I totally love this recipe. You will find it shows up a LOT in a lot of my projects. They are so easy to make and as much as you may question the value of duck fat, you will find it creates an elasticity to the dough, that is just amazing to work with, it makes them easy to cook, and completely delicious. Who knew that something so simple could make such a difference?
I don’t think you could make these gluten free, just before you ask me that question. There are plenty of gluten free tortilla options out there, and I have one in The Convenient Vegetarian,in case you are wondering that as well. (So go get it if you are lacking that book in your library!!)
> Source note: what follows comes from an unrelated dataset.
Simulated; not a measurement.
{"formula": "CoGeOSe", "space_group": "Pca2_1", "property": "band gap", "method": {"name": "HSE06, without phonons or spin–orbit coupling", "program": "dft", "known_error": "In our tests on 44 magnetic insulators of 3d metals, HSE06 missed the measured gap, mostly an edge of absorption, by 0.7 eV on average, and was usually too wide."}, "notes": ["Whether the gap is direct is judged in the zone of the magnetic cell, which is twice as large as the crystal's primitive cell and folds its bands.", "The remaining notes are on the crystal's structure and ground state.", "r²SCAN can choose the wrong magnetic order, or give one to a crystal that really has none.", "r²SCAN puts the magnetic metals Cr, Fe and Co too low in energy beside many of their compounds, so this crystal's energy above the hull may be too high."], "caution": "The crystal's structure or ground state is in some doubt; see the notes after the results.", "values": {"band_gap_eV": 1.96, "gap_type": "indirect", "least_direct_gap_eV": 2.02}, "structure": {"cell": {"a": 7.875, "b": 6.827, "c": 5.565}, "sites": [["Co", "4a", 0.0957, 0.1546, 0], ["Ge", "4a", 0.106, 0.613, 0.1048], ["O", "4a", 0.0251, 0.413, 0.8973], ["Se", "4a", 0.0998, 0.1186, 0.4282]], "relaxed_in": "r²SCAN", "starting_structure": "a calculated one from the Open Quantum Materials Database"}, "ground_state": {"method": "r²SCAN", "program": "dft", "energy_above_hull_meV_per_atom": 234, "band_gap_eV": 0.89, "magnetic_order": "antiferromagnetic"}, "notes_on_the_results": {"notes": ["The remaining notes are on the crystal's structure and ground state.", "In its magnetic order, a distortion shifts atoms by up to 0.01 Å, which is averaged out in the structure that is given."]}, "run_times": {"this_property": ["HSE06 single point with band energies (32 atoms, 16 k-points, bands at 4 k-points, spin-polarised): 2.2 min on 32 vCPUs (AMD EPYC)."]}}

Anyhoo, back to the tortillas, when refried in hot oil and topped with meat, salad etc, they become tostadas, cut into wedges and baked they become tortilla chips, think parmesan, onion, paprika all added prior to baking! When the wrap a cheesey filling then are cooked again, you have quesadillas, so all in all, not just tasty, versatile. (Yes, I know...I’m good like that!)
- 350 g bakers flour
- 60 g duck fat
- 1 tsp pink salt flakes
- 150 g hot tap water (not boiling)p
Place flour, fat and salt into TM bowl and blend 6 sec/speed 6.
Add hot water and knead 1 min/Interval.
Push together into one piece of dough, hand kneading as necessary until smooth.
Wrap in cloth or Silpat mat and allow to rest 30 minutes at room temperature.
Heat a flat frypan, without any oil, to a medium heat.
Divide dough into 12 pieces and roll each into a ball.
Roll each one into a large flat round and dry fry on both sides until puffy and golden.
Keep wrapped in a tea towel until ready to use, or freeze wrapped in foil and reheat in oven or on cook top before use.